Now’s the time for compensation committees to lay the groundwork for annual compensation reviews and decisions. This FW Cook blog explains why analyzing the “holding power” of outstanding equity awards should be part of that:

Absent “perfect” succession planning, the loss of key talent is at best distracting and at worst disruptive to business operations. While no Committee can guarantee with absolute certainty that leaders will not be poached, periodically reviewing Holding Power enables proactive, informed decisions instead of reactive and costlier ones down the line. And unless managed carefully, costs incurred to onboard a replacement may prompt scrutiny from investors and proxy advisors, place undue pressure on equity budgets (absent use of inducement-plan shares), and create internal tension if remaining executives do not fully appreciate the dollars spent to entice a new hire. For these reasons, a review of Holding Power multiples is a prudent component of the annual compensation planning cycle and supports good governance.

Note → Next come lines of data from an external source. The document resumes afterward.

K 7.712 -11.572 6.725
Hg -0.02 -7.992 6.723
K 3.812 -7.746 6.706
Hg 7.514 -7.738 6.698
Ge 3.903 -4 6.698
K 0.067 -11.846 6.901
S 5.062 -12.851 7.961
S 10.391 -10.54 8.094
S 2.66 -10.34 8.149
S 8.919 -14.161 8.482
S 1.138 -14.286 8.58
S 6.546 -16.745 8.716
S 6.379 -8.975 8.744
K 3.86 -15.422 9.808
K 3.927 -7.127 9.948
Ge 7.733 -15.313 10.016
K 7.968 -11.606 10.019
Hg 4.23 -11.543 9.974
K 7.814 -19.334 10.298
S 1.41 -16.781 11.222
S 9.233 -16.447 11.218
S 6.43 -14.13 11.282
S 4.743 -17.938 11.91
S 2.746 -12.85 11.877

S in place of one K atom (Ge6Hg6K11S25, charge -2, atomic moments summing to 0.6 μB), loosely relaxed in r2SCAN:
48
Lattice="7.7261 -7.7261 0 3.8631 -3.8631 10.0224 -3.8631 -11.5892 3.3408" pbc="T T T"
Ge 3.809 -3.939 0.082
S 4.904 -5.274 1.491
S 6.462 -8.946 1.932
S 1.222 -6.502 2.017
S 3.609 -15.244 3.191
Hg 3.98 -17.88 3.319
Hg 4 -12.589 3.33
K 0.016 -11.646 3.29
K 7.667 -11.546 3.313
Ge -0.089 -7.767 3.347
Ge 7.685 -7.796 3.305
K 3.849 -8.047 3.358
Hg 3.777 -4.056 3.416
S 1.166 -9.022 4.73
S -1.187 -14.199 4.831
S 6.503 -14.212 4.778
S 8.92 -8.998 4.757
S 2.531 -12.567 5.313
S 2.575 -5.195 5.344
S 5.232 -18.107 5.411
S 5.192 -10.257 5.376
K 3.683 -15.401 6.275
K 7.682 -11.664 6.667
Ge 3.879 -11.415 6.679
Hg -0.037 -7.947 6.697
Hg 7.595 -7.761 6.681
K 3.847 -7.738 6.707
Ge 3.936 -3.987 6.695
K -0.001 -11.686 6.856
S 2.64 -18.066 8.036
S 5.037 -12.855 7.991
S 10.307 -10.502 8.007
S 2.649 -10.302 8.176
S 8.907 -14.175 8.494
S 1.184 -14.236 8.604
S 6.548 -16.768 8.712
S 6.398 -8.983 8.682
K 3.899 -15.422 9.82
Ge 7.731 -15.342 10.012
K 7.859 -11.671 10.011
Hg 4.21 -11.545 10.007
K 3.911 -7.174 9.959
K 0.189 -11.605 10.256
S 1.42 -16.742 11.275
S 9.192 -16.477 11.28
S 6.432 -14.215 11.351
S 2.707 -12.914 11.912
S 5.061 -18.209 12.02

S in place of one Hg atom (Ge6Hg5K12S25, charge +2), loosely relaxed in r2SCAN:
48
Lattice="7.7261 -7.7261 0 3.8631 -3.8631 10.0224 -3.8631 -11.5892 3.3408" pbc="T T T"
S 5.097 -5.102 1.289
S 6.674 -8.889 1.507
S 2.649 -2.649 1.461
S 1.189 -6.575 1.99
K 3.787 -15.249 3.274
K 3.816 -7.78 3.316
S 3.698 -19.126 3.424
K 0.24 -11.626 3.379
Hg 3.988 -11.552 3.42
Ge -0.055 -7.792 3.407
K 0.081 -4.001 3.383
S 8.969 -8.97 4.538
S 6.464 -14.303 4.834
S 1.23 -9.001 4.795
S 5.054 -18.251 4.856
S 2.671 -12.821 5.306
S 2.687 -5.138 5.344
S 5.16 -10.328 5.364
Ge 3.87 -19.31 6.575
K 3.951 -15.441 6.629
Hg 7.956 -8.005 6.638
Ge 3.572 -3.584 6.637
Hg 0.179 -15.561 6.671
K 7.652 -11.849 6.679
K 0.111 -11.664 6.703
Ge 3.879 -11.586 6.735
K 3.841 -7.755 6.732
Hg 0.094 -7.829 6.773
S 2.632 -18.081 7.834
S 10.013 -10.036 7.781
S 5.064 -12.882 8.128
S 2.652 -10.375 8.157
S 6.432 -8.87 8.531
S 6.51 -16.664 8.702
S 1.265 -14.26 8.698
S 9.01 -14.175 8.677
S 4.697 -4.701 8.668
K 7.536 -11.516 9.947
K 0.178 -11.484 10.028
K 3.897 -15.452 10.068
Ge 7.758 -15.393 10.085
Hg 3.85 -11.735 10.095
K 3.898 -7.938 10.066
S 9.011 -16.622 11.48
S 6.544 -14.175 11.509
S 5.01 -18.029 11.855
S 2.558 -12.915 12.051
Ge 3.82 -19.265 13.312

Relaxed point defects in Na2Al2Si2Te2Se5S (P1)

Each is one defect in a periodic cell, named by the atoms that it adds and removes. Nearby atoms may have rearranged, and its site needn't be the most stable one. Unless it was free, the lattice is the bulk crystal's, which may come from another functional.

One S vacancy (Al8Na8S3Se20Si8Te8, charge +2), loosely relaxed in r2SCAN+rVV10:
55
Lattice="5.9716 4.9787 9.5398 12.5994 -0.0485 0.0718 -4.1011 7.9845 -9.4284" pbc="T T T"
Na -3.001 8.481 -8.252
Na 3.706 8.266 -7.852
S -1.112 6.524 -6.011
S 5.252 6.56 -5.981
Si 0.983 6.785 -5.667
Si 7.356 6.808 -5.568
Te 1.749 9.175 -5.38
Te 8.183 9.172 -5.272
Na 4.786 4.658 -3.803
Te 1.732 5.719 -3.493
Na -0.331 10.954 -3.372
Te 7.965 5.746 -3.344
Na 11.116 5.157 -3.206
Al 2.647 8.16 -3.13
Al 8.921 8.15 -2.997
Se 4.975 8.467 -2.703
Se 11.271 8.289 -2.526
Se 1.855 9.169 -1.104
Se 0.979 2.676 -0.962
Se 8.177 9.206 -0.989
Si 3.257 2.843 -0.887
Se 7.336 2.305 -0.775
Se 4.193 4.962 -0.82
Si 4.117 9.368 -0.789
Si 10.436 9.319 -0.652
Si 9.591 2.907 -0.582
Se 4.82 11.538 -0.469
Se 11.221 11.468 -0.405
Se 10.067 5.107 -0.263
Al 5.606 3.617 0.496
Se 4.1 1.881 1.013
Se 4.805 8.312 1.124
Se 10.442 1.862 1.237
Na 1.728 7.37 1.225
Na 8.158 7.347 1.26
Se 11.127 8.297 1.281
Al 5.564 10.544 1.593
Al 11.07 4.133 1.711
Al 11.965 10.512 1.667
Se 7.258 4.513 1.97
Se 13.401 4.556 2.008
Se 7.902 10.809 2.033
Se 14.28 10.817 2.126
S 10.387 4.967 3.698
Si 6.585 5.324 3.922
Si 12.483 5.347 3.938
Te 6.621 7.711 4.244
Te 13.101 7.764 4.326
Te 6.835 4.142 6.026
Te 13.41 4.229 6.01
Na 10.294 3.234 6.141
Al 7.555 6.659 6.521
Al 14.052 6.705 6.473
Se 9.913 6.813 6.707
Se 16.347 7.146 6.959

One S vacancy (Al8Na8S3Se20Si8Te8, charge +1, atomic moments summing to 0.5 μB), loosely relaxed in r2SCAN+rVV10:
55
Lattice="5.9716 4.9787 9.5398 12.5994 -0.0485 0.0718 -4.1011 7.9845 -9.4284" pbc="T T T"
Na -3.016 8.533 -8.288
Na 3.675 8.323 -7.841
S 5.262 6.545 -5.961
S -1.085 6.572 -5.996
Si 1.014 6.813 -5.649
Si 7.368 6.805 -5.562
Te 1.773 9.198 -5.35
Te 8.164 9.172 -5.248
Na 4.793 4.603 -3.828
Te 1.778 5.741 -3.488
Na 11.195 4.974 -3.356
Te 8.021 5.724 -3.363
Na -0.211 11.061 -3.225
Al 2.673 8.178 -3.109
Al 8.941 8.14 -2.985
Se 4.999 8.512 -2.673
Se 11.288 8.328 -2.53
Se 1.865 9.137 -1.063
Se 1.022 2.662 -1.026
Si 3.291 2.826 -0.923
Se 8.183 9.133 -0.949
Se 7.339 2.326 -0.79
Se 4.205 4.954 -0.843
Si 4.12 9.389 -0.756
Si 9.593 2.889 -0.598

Looking at S&P data as of September 30th, FW Cook found that CEOs have the highest proportion of at-risk unvested equity compensation. The median multiple is 2.2x target Total Direct Compensation – but the blog points out that each company should take a more nuanced approach to its own figures:

More meaningful comparisons of Holding Power come from benchmarking against executive compensation peer groups, since the output is sensitive to several factors: market and company performance (with higher returns and above-target payout estimates boosting Holding Power), the size and mix of equity awards (often correlated to market capitalization), and specific industry practices. For instance, high-growth sectors such as technology and life sciences generally rely more heavily on equity compensation and stock options, which offer additional leverage and potential for greater multiples when share prices rise. Because of these dynamics, Holding Power is best interpreted relative to target TDC and through the lens of peers facing similar market and industry conditions.

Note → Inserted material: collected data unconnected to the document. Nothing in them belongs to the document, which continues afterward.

Ru 4.179 3.917 6.5
Ru 6.935 3.917 6.5
Ru 2.827 6.266 6.5
Ru 5.583 6.266 6.5
Ru 8.339 6.266 6.5
Ru 1.475 8.614 6.5
Ru 4.231 8.614 6.5
Ru 6.987 8.614 6.5
Ru 2.879 10.963 6.5
Ru 5.635 10.963 6.5
Ru 8.391 10.963 6.5
Ru 1.402 2.346 8.618
Ru 4.158 2.346 8.618
Ru 6.914 2.346 8.618
Ru 2.806 4.694 8.618
Ru 5.562 4.694 8.618
Ru 8.318 4.694 8.618
Ru 1.454 7.043 8.618
Ru 4.21 7.043 8.618
Ru 6.966 7.043 8.618
Ru 2.858 9.392 8.618
Ru 5.614 9.392 8.618
Ru 8.37 9.392 8.618
Ru 4.262 11.74 8.618
Ru 7.018 11.74 8.618
Ru 9.774 11.74 8.618
Ru 2.774 1.586 10.738
Ru 8.293 1.576 10.75
Ru 4.166 3.904 10.744
Ru 6.933 3.917 10.742
Ru 2.821 6.244 10.722
Ru 5.612 6.261 10.73
Ru 8.338 6.27 10.729
Ru 1.459 8.612 10.727
Ru 4.228 8.615 10.706
Ru 7.021 8.602 10.725
Ru 2.868 10.982 10.724
Ru 5.633 10.98 10.722
Ru 8.402 10.963 10.739
Ru 5.533 1.59 10.752
Ru 1.427 3.911 10.769
Ru 5.677 9.384 12.74
Ru 2.724 0.035 12.839
Ru 5.507 0.008 12.795
Ru 5.527 4.697 12.844
Ru 8.349 4.693 12.843
Ru 1.478 7.042 12.814
Ru 4.21 7.016 12.767
Ru 2.823 9.412 12.777
Ru 8.263 0.01 12.908
Ru 6.933 2.343 12.864
Ru 1.396 2.362 12.898
Ru 4.134 2.354 12.92
Ru 2.786 4.69 12.867
Ru 6.968 7.077 12.893
Ru 8.36 9.387 12.916
Ru 4.26 8.643 14.683
Ru 5.595 10.894 14.774
Ru 6.932 3.995 14.854
Ru 8.436 6.319 14.916
Ru 5.533 1.61 14.98
Ru 2.886 6.32 15.025
Ru 5.519 6.251 14.969
Ru 1.606 8.585 14.952
Ru 2.909 10.912 14.967
Ru 8.331 11.046 14.968
Ru 2.826 1.515 15.094
Ru 8.242 1.558 15.114
Ru 4.218 3.893 15.065
Ru 6.938 8.684 15.192
Zr 1.369 3.933 15.567
Si 1.309 0.443 16.936
Si 4.231 5.521 17
Si 1.574 6.925 16.974
Zr 4.394 0.02 17.099
Zr 6.056 3.262 17.13
Zr 7.12 6.46 17.108
Zr 4.036 8.299 17.116
Zr 9.148 9.801 17.145
Si 7.127 0.772 17.185
Si 3.237 2.608 17.373
Si 6.579 9.106 17.678
Si 0.81 5.751 19.034
Si 2.55 0.757 19.054
Si 4.199 4.169 19.081
Si 7.548 2.393 19.195
Si 5.762 7.44 19.241
Si 2.504 9.17 19.228
Si 7.457 10.81 19.188
Zr 5.013 1.624 19.742
Zr 1.721 3.293 19.757
Zr 3.272 6.613 19.753
Zr 1.64 11.662 19.81
Zr 6.688 4.893 19.879
Zr 8.271 8.263 19.872
Zr 4.964 10.001 19.887
Zr 2.566 0.762 21.882
Zr 7.507 2.417 21.931
Zr 4.175 4.111 21.878
Zr 0.856 5.785 21.889
Zr 2.472 9.136 21.944
Zr 7.414 10.813 21.927
Zr 5.794 7.471 21.954
Si 5.033 1.593 22.554
Si 1.713 3.27 22.556
Si 6.652 4.942 22.596
Si 3.322 6.619 22.555
Si 8.272 8.296 22.596
Si 4.935 9.989 22.604
Si 1.616 11.653 22.578
Si 0.908 1.59 24.165
Si 5.848 3.268 24.165
Si 2.52 4.945 24.165
Si 7.46 6.623 24.165
Si 4.132 8.3 24.165
Si 9.072 9.978 24.165
Si 5.744 11.656 24.165
Zr 6.706 0.751 24.848
Zr 3.378 2.429 24.848
Zr 8.318 4.106 24.848
Zr 4.99 5.784 24.848
Zr 1.662 7.462 24.848
Zr 6.602 9.139 24.848
Zr 3.274 10.817 24.848
Zr 0.908 1.59 26.927
Zr 5.848 3.268 26.927
Zr 2.52 4.945 26.927
Zr 7.46 6.623 26.927
Zr 4.132 8.3 26.927
Zr 9.072 9.978 26.927
Zr 5.744 11.656 26.927
Si 6.706 0.751 27.609
Si 3.378 2.429 27.609
Si 8.318 4.106 27.609
Si 4.99 5.784 27.609
Si 1.662 7.462 27.609
Si 6.602 9.139 27.609
Si 3.274 10.817 27.609
O 2.019 3.702 5.137
O 4.892 4.181 5.137
O 7.464 4.565 5.137
O -2.472 5.258 5.137
O 0.401 5.737 5.137
O 2.972 6.121 5.137
O 5.612 6.814 5.137
O -4.091 7.293 5.137
O -1.519 7.677 5.137
O 1.121 8.369 5.137
O 3.994 8.848 5.137
O 6.565 9.233 5.137
O -3.37 9.925 5.137
O -0.498 10.404 5.137
O 2.074 10.789 5.137
Al 5.391 1.038 6.002
Al 0.899 2.594 6.002
Al 8.984 4.149 6.002
Al 4.492 5.705 6.002
Al 0.001 7.261 6.002
Al -4.49 8.817 6.002
Al 3.594 10.373 6.002
Al 2.696 0.519 6.28
Al 10.78 2.075 6.28
Al 6.289 3.631 6.281
Al 1.797 5.187 6.281
Al -2.694 6.742 6.281
Al 5.39 8.298 6.281
Al 0.899 9.854 6.281
O 4.276 0.065 7.281
O 6.789 0.559 7.278
O 9.598 0.933 7.279
O -0.216 1.621 7.279
O 2.298 2.115 7.277
O 5.107 2.489 7.278
O 7.868 3.178 7.28
O 10.381 3.672 7.277
O 0.615 4.045 7.278
O 3.377 4.733 7.28
O 5.891 5.228 7.278
O 8.699 5.601 7.28
O -1.115 6.289 7.282
O 1.398 6.782 7.279
O 4.208 7.157 7.279
O 6.97 7.845 7.281
O -3.092 8.339 7.279
O -0.283 8.712 7.279
O 2.479 9.4 7.281
O 4.992 9.894 7.278
O -4.774 10.268 7.279
Al 0.001 -0.001 8.15
Al 8.086 1.555 8.15
Al 3.594 3.111 8.148
Al -0.898 4.666 8.153
Al 7.187 6.223 8.151
Al 2.696 7.777 8.153
Al -1.794 9.334 8.151
Al 5.388 1.038 8.611
Al 0.897 2.596 8.61
Al 8.981 4.152 8.611
Al 4.488 5.707 8.612
Al -0.002 7.259 8.613
Al -4.493 8.818 8.612
Al 3.59 10.372 8.611
O 8.36 0.12 9.464
O 11.185 0.477 9.467
O 1.113 0.966 9.466
O 3.87 1.676 9.462
O 6.695 2.033 9.468
O 9.194 2.52 9.463
O -0.627 3.23 9.455
O 2.206 3.589 9.466
O 4.709 4.075 9.463
O 7.463 4.79 9.465
O -2.289 5.145 9.471
O 0.211 5.629 9.467
O 2.97 6.344 9.464
O 5.796 6.702 9.469
O 8.299 7.189 9.468
O -1.52 7.9 9.466
O 1.304 8.258 9.468
O 3.808 8.745 9.468
O 6.564 9.458 9.465
O -3.186 9.814 9.47
O -0.684 10.3 9.467
Al 2.697 0.52 10.387
Al 10.776 2.075 10.376
Al 6.291 3.63 10.387
Al 1.791 5.181 10.399
Al -2.693 6.739 10.387
Al 5.391 8.3 10.388
Al 0.9 9.851 10.386
Al 12.556 0.024 10.72
Al 8.062 1.576 10.721
Al 3.576 3.134 10.714
Al -0.912 4.684 10.728
Al 7.164 6.245 10.722
Al 2.673 7.797 10.724
Al -1.819 9.356 10.722
O 6.941 0.442 11.614
H 4.824 0.602 11.648
O 9.605 1.099 11.566
O -0.419 1.556 11.617
O 2.457 2.005 11.614
H 0.32 2.189 11.602
O 5.116 2.656 11.565
O 7.664 3.097 11.629
O -2.051 3.553 11.601
O 0.624 4.213 11.566
O 3.182 4.662 11.616
O 6.039 5.112 11.61
H 3.932 5.281 11.628
O 8.704 5.77 11.574
O -1.321 6.209 11.634
O 1.542 6.67 11.598
H -0.561 6.816 11.647
O 4.216 7.325 11.57
O 6.765 7.767 11.63
O -2.942 8.223 11.613
H 7.519 8.381 11.649
O -0.279 8.881 11.574
O 2.273 9.32 11.63
O 5.146 9.784 11.615
H 3.027 9.934 11.649
O -4.768 10.442 11.57
O -2.217 10.878 11.631
H 8.418 3.711 11.65
H 7.35 0.154 12.433
H 2.866 1.705 12.43
H -1.654 3.266 12.426
H 6.429 4.824 12.439
H 1.894 6.361 12.435
H -2.534 7.935 12.434
H 5.552 9.495 12.436
H 9.768 1.372 12.469
H 5.281 2.902 12.475
H 0.788 4.308 12.519
H 8.855 6.055 12.475
H 4.379 7.589 12.475
H -0.118 9.168 12.473
H -4.602 10.698 12.477
H 0.786 1.506 13.693
H 3.499 3.815 13.674
H -1.26 4.85 13.975
H 0.521 6.439 14.107
H -0.998 3.169 14.495
N 0.71 4.394 14.545
H 2.143 5.931 14.62
C 1.132 1.494 14.729
C 3.493 3.497 14.72
C -0.731 4.211 14.692
H 1.939 0.76 14.823
H 4.096 2.591 14.826
C 1.073 5.785 14.79
Si 1.741 3.174 15.278
H 3.973 4.277 15.317
H 0.305 1.141 15.351
H -1.091 4.465 15.701
H 0.845 6.11 15.818
C 1.656 3.267 17.15
H 0.639 3.109 17.517
H 1.999 4.236 17.522
H 2.289 2.501 17.605

A slab (Al49C5H36NO84Si), relaxed in r2SCAN+rVV10 with the first 35 atoms held:
176
Lattice="12.5758 0 0 -6.2879 10.891 0 0 0 28" pbc="T T F"
Al 0.001 0 5
Al 8.085 1.556 5
Al 3.594 3.112 5
Al -0.897 4.668 5
Al 7.187 6.224 5
Al 2.696 7.78 5
Al -1.796 9.335 5
O 11.002 0.59 5.137
O 1.299 1.069 5.137
O 3.871 1.453 5.137
O 6.511 2.146 5.137
O 9.383 2.625 5.137
O -0.621 3.009 5.137
O 2.019 3.702 5.137
O 4.892 4.181 5.137
O 7.464 4.565 5.137
O -2.472 5.258 5.137
O 0.401 5.737 5.137
O 2.972 6.121 5.137
O 5.612 6.814 5.137
O -4.091 7.293 5.137
O -1.519 7.677 5.137
O 1.121 8.369 5.137
O 3.994 8.848 5.137
O 6.565 9.233 5.137
O -3.37 9.925 5.137
O -0.498 10.404 5.137
O 2.074 10.789 5.137
Al 5.391 1.038 6.002
Al 0.899 2.594 6.002
Al 8.984 4.149 6.002
Al 4.492 5.705 6.002
Al 0.001 7.261 6.002
Al -4.49 8.817 6.002
Al 3.594 10.373 6.002
Al 2.696 0.519 6.28
Al 10.78 2.075 6.28
Al 6.289 3.631 6.281
Al 1.797 5.187 6.281
Al -2.694 6.742 6.28
Al 5.39 8.298 6.281
Al 0.899 9.854 6.28
O 4.275 0.066 7.28
O 6.789 0.559 7.278
O 9.598 0.933 7.279
O -0.216 1.621 7.28
O 2.298 2.115 7.278
O 5.107 2.489 7.278
O 7.869 3.177 7.281
O 10.382 3.671 7.277
O 0.615 4.044 7.278
O 3.376 4.733 7.281
O 5.891 5.227 7.278
O 8.699 5.601 7.279
O -1.115 6.289 7.28
O 1.399 6.783 7.278
O 4.208 7.156 7.28
O 6.97 7.845 7.281
O -3.092 8.339 7.278
O -0.283 8.712 7.279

Below-median multiples should not be viewed as an automatic red flag; factors like short tenure or recent promotion can naturally depress an executive’s unvested holdings. Instead, treat the data as a guidepost that indicates whether an executive’s Holding Power appears below, in-line, or above market norms, and discuss whether action is warranted. While high unvested holdings do not guarantee retention, periodic reviews can help Committees lessen the risk of unforeseen and costly departures.

In the blog, FW Cook points out that it focused on unvested equity for its S&P 500 analysis, but when you do this in practice, forfeitable long-term cash awards can also be part of the calculation. Members of this site can visit our “Determining How Much Pay is Appropriate” Practice Area to access other resources on setting executive pay and designing awards.

We’ll also be sharing key tips for short-term and long-term incentive awards next week at our “Proxy Disclosure & 22nd Annual Executive Compensation Conferences” – happening virtually and in person in Las Vegas.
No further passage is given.